Linda U. Margolin is celebrating two 50th anniversaries this year. In January 1976, she was sworn in as a lawyer in New York; later that year, she and her husband moved to the Three Villages.
Linda grew up in Manhattan, graduated from Hunter College High School and was an honors graduate of Willliam Smith College (Phi Beta Kappa) and New York University Law School (Order of the Coif). She began her legal career as a law clerk to a federal judge, and following that clerkship, she and her husband opened their own law practice in Smithtown. Since that time she has been in private practice and is currently a partner in the East Hampton law firm Ackerman, Pachman, Goldstein & Margolin, LLP. After many years as a commercial litigator, she now concentrates her practice on land use, real estate and zoning.

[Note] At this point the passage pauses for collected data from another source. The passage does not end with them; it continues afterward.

At the ML-r2SCAN meta-GGA level, the (Ge_Pd + Pd_Ge) defect complex in SrPdGe (space group P2₁3) (charge: 0) shows a close anti-site pair energy of 1.62 eV.
At the ML-r²SCAN+rVV10 level, a Nb₂AlC (0001) [P6₃/mmc]/CuInSe₂ (110) [I4̄2d] stack (remark: this method failed a lab check) shows a work of separation (WoS) of 2.79 J/m^2.
At the ML-r²SCAN+rVV10 level, H₂BiOF₃ (space group P2₁/c) shows an effective hole mass of 1.71 m0.
According to ML-r2SCAN meta-GGA, a-Ti₀.₅₈Zr₀.₂₄Al₀.₁₁Hf₀.₀₇O₁.₉₅ (remark: a learned potential made the glass) has a static k value of 24.8.
At the ML-r2SCAN meta-GGA level, P₆₃Zn (space group Fmm2) shows a modulus of rigidity (G) of 22.0 GPa.
At the ML-r²SCAN+rVV10 level, monolayer h-BN on RuO2(110) shows an unrelaxed W_sep of 0.42 J/m^2.
At the ML-r²SCAN+rVV10 level, the Ru (101̄1)–single-layer α-In₂Se₃ (octahedral In down) interface shows an unrelaxed W_sep of 3.69 J/m^2.
According to ML-r²SCAN+rVV10, P₂₆H₂₈S₄O₁₀ (space group P1̄) has an electron band mass of 4.2 m0.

ML-r²SCAN+rVV10 shifted to the HSE06 gap gives monoclinic InLaF6 (C2) an onset of direct absorption at 10 per μm of 8.6 eV.
ML-r²SCAN with HSE06 band edges predicts that a H interstitial defect in monoclinic SrGaTaO5 (C2/c) (in the growth that favours it most) (remark: further charges may be stable) has a formation energy with Fermi level at valence band top (charge -1) of 6.2 eV.
ML-r²SCAN shifted to the HSE06 gap gives monoclinic Sr3EuH24IrPt3 (P21/c) an estimated onset above band gap of 0.06 eV.
ML-r²SCAN predicts that Fr2RaNb2O7 (C2/m) has a highest longitudinal phonon frequency at gamma of 828 cm-1.
ML-r²SCAN gives tetragonal MoCo40Ge39 (I4/m) a Young's modulus of 223 GPa.
ML-DD-RSH-CAM predicts that the O vacancy in triclinic MgMo3O4 (P-1) (remark: further charges may be stable) has a transition level below conduction band (0/-1) of 0.6 eV.
ML-r²SCAN gives tetragonal Sr2MoO4 (I4/mmm) a volume of 14 Å³ per atom.
ML-r²SCAN+U gives a (100) slab of triclinic Ba2MgV2Si4O14 (P1) a tensile surface stress averaged over directions of 0.3 N/m.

Neural-network predictions for real and hypothetical materials (not simulated directly).

ML-r2SCAN+rVV10 predicts that the magnesium antimonide MgSb2 (#33) has an estimated band gap of 1.2 eV.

{"compound": "Nb₆Ca₈Ba₄O₂₇", "space_group": "No. 7", "system": "vacancy on the Nb sublattice", "method": "ML-hybrid DFT (HSE06)", "remark": "further charges may be stable", "(+/0) thermodynamic transition level above the valence band edge [eV]": 1.1}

Crystal & Symmetry & Functional & Predicted least direct gap [eV] \\
\hline
HgNpCaCl$_{6}$ & P312, No. 149 & ML-HSE06 & 1.95 \\
BaAgScTe2S & Cmcm & ML-HSE06 & 1.54 \\
HfSn2SeS3 & Pnma & ML-r²SCAN+rVV10 & 1.06 \\
LiNi$_{3}$(CrO$_{4}$)$_{2}$ & P$\bar{1}$, No. 2 & ML-r²SCAN+U & 0.42 \\
RbY$_{2}$AsS$_{2}$ & P$\bar{3}$m1, No. 164 & ML-HSE06 & 2.13 \\
Cu$_{2}$HgGeS$_{4}$ & I$\bar{4}$, No. 82 & ML-r²SCAN & 0.34 \\
Co$_{6}$S$_{2}$N$_{9}$O & P$\bar{1}$, No. 2 & ML-r²SCAN & 0.49 \\
Ni2Pd(OH)6 & P21/c & ML-HSE06 & 3.31 \\
Rb2ZrBr6 & R-3 & ML-HSE06 & 3.93 \\
Ga$_{2}$GeS$_{4}$ & Cccm, No. 66 & ML-HSE06 & 2.88 \\
TlScIn$_{2}$Cl$_{6}$ & R$\bar{3}$, No. 148 & ML-r²SCAN+rVV10 & 3.18 \\
Ra$_{3}$Se$_{2}$MoO$_{9}$ & P6$_{3}$/mmc, No. 194 & ML-HSE06 & 2.40 \\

# A fitted model's guesses for real and hypothetical materials (not simulated directly)

Tm3Ta2Co3Si7 (P21) | ML-r2SCAN+rVV10 | shear modulus μ 102 GPa
Hf2Th2Zr3N (P63/m) | ML-DFT-r2SCAN | shear modulus μ 45.7 GPa
Sc3Cr9Si2Pt4 (I4/mmm) | ML-DFT-r2SCAN | shear modulus μ 75 GPa
Ca3 Fe4 Ge2 Si3 (Imm2) | ML-DFT-r2SCAN | shear modulus μ 52 GPa
V4Sb2C (Pnnm) | ML-DFT-r2SCAN | shear modulus μ 67 GPa
CaPd2Ge (Cmcm) | ML-DFT-r2SCAN | shear modulus μ 33.0 GPa
GeSiSb2 (R3m) | ML-r2SCAN+rVV10 | shear modulus μ 20.3 GPa
Rh2 S6 Si1 Zn1 (P2_1) | ML-r2SCAN+rVV10 | shear modulus μ 47.6 GPa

Surrogate-model predictions for known or invented materials (not calculations):

ML-r2SCAN meta-GGA predicts that MoZn3O6 (No. 193) has an energy of formation of -1.68 eV/atom.
ML-r²SCAN+rVV10 predicts that Y6BiP2Te3 (C2/m) has an energy of formation of -1.65 eV/atom.
ML-r2SCAN meta-GGA gives PdRhCo (No. 156) an energy of formation of 0.05 eV/atom.
ML-r2SCAN meta-GGA gives FeErGe3 (No. 65) an energy of formation of -0.37 eV/atom.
Approximate values from a learned model (not first-principles results)

[ML-r2SCAN+rVV10] LiAlSe2 in Fddd, temperature: 300 K: tunnelling percent of conductivity = 11.7
[ML-r2SCAN] SrNbSbO6 in P-31c, at 300 K: tunnelling percent of conductivity = 6.3
[ML-r2SCAN+U] Ca2FeBO5 in Ima2, temperature: 300 K: tunnelling percent of conductivity = 30.6
[ML-r2SCAN+rVV10] CsAuS in Cmcm, temperature: 300 K: tunnelling percent of conductivity = 6.5
[ML-r2SCAN+rVV10] K3RhCl9O in P63/mmc, at 300 K: tunnelling percent of conductivity = 31.9
[ML-r2SCAN] Nd2O2S in P-3m1, temperature: 300 K: tunnelling percent of conductivity = 0.8
[ML-r2SCAN+U] DyAlVO5 in R-3, at 300 K: tunnelling percent of conductivity = 12.0
[ML-r2SCAN+U] K4Cu3O2(BO3) in Pnma, temperature: 300 K: tunnelling percent of conductivity = 30.6
[ML-r2SCAN] C21H15BrOS in P-1, at 300 K: tunnelling percent of conductivity = 21.4
[ML-r2SCAN] CaYAgSe2O in Cmcm, temperature: 300 K: tunnelling percent of conductivity = 18.9
[ML-r2SCAN+U] Ca6H5O15 in R32, temperature: 300 K: tunnelling percent of conductivity = 39.7
[ML-r2SCAN] Tl6SeO12 in P2/c, temperature: 300 K: tunnelling percent of conductivity = 21.0
[ML-r2SCAN] TaCo2SbO7 in C222, temperature: 300 K: tunnelling percent of conductivity = 10.6
[ML-r2SCAN] NaYO2 in R-3m, temperature: 300 K: tunnelling percent of conductivity = 2.1
[ML-r2SCAN] CaRuO4 in I41/a, at 300 K: tunnelling percent of conductivity = 18.1
[ML-r2SCAN] Al7O2F17 in Cc, temperature: 300 K: tunnelling percent of conductivity = 16.2
[ML-r2SCAN+rVV10] LiCaAs in Pnma, at 300 K: tunnelling percent of conductivity = 3.3
[ML-r2SCAN] KNaHf2Sc2S8 in P-1, temperature: 300 K: tunnelling percent of conductivity = 12.7
[ML-r2SCAN+U] SmFeTeO6 in P-31c, at 300 K: tunnelling percent of conductivity = 4.6
[ML-r2SCAN] pyrochlore Sc2Ge2O7, temperature: 300 K: tunnelling percent of conductivity = 21.7
[ML-r2SCAN] AuCrSe4 in P2/m, temperature: 300 K: tunnelling percent of conductivity = 0.4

She is a member of the Suffolk County Bar Association where she has served as a director and a member of various committees, and of the New York State Bar Association where she has served as a member of the House of Delegates, chair of the General Practice Section and co-chair of the Land Use and Environmental Law Committee of the Real Property Section. Working within the Suffolk County Bar Association, she helped establish the Commercial Division of the Supreme Court in Suffolk County and for several years, was a contributing author to the prestigious treatise, “Commercial Litigation in the New York State Courts.” In addition, she has lectured on federal practice, land use and zoning and commercial topics for both the Suffolk Academy of Law and the state bar.
She has also given back to her community in other ways. She has served as the Chair of the Suffolk County Chapter of the New York Civil Liberties Union and as Judge Advocate for the Setauket Yacht Club (now the Port Jefferson Yacht Club). She was a longtime trustee of the Long Island Museum of Art, History and Carriages as well as its chair and currently serves as a Trustee Emeritus and as the community member of the museum’s Collections Committee. Over the past year, she has provided pro bono legal services to the Ward Melville Heritage Organization to assist in navigating the complex legal challenges involved in restoring the mill pond, dam and Harbor Road.
Linda and her husband Robert live in Setauket where she spends her “spare” time sailing and gardening. They are the proud parents of two sons and the joyful grandparents of a three-year old granddaughter.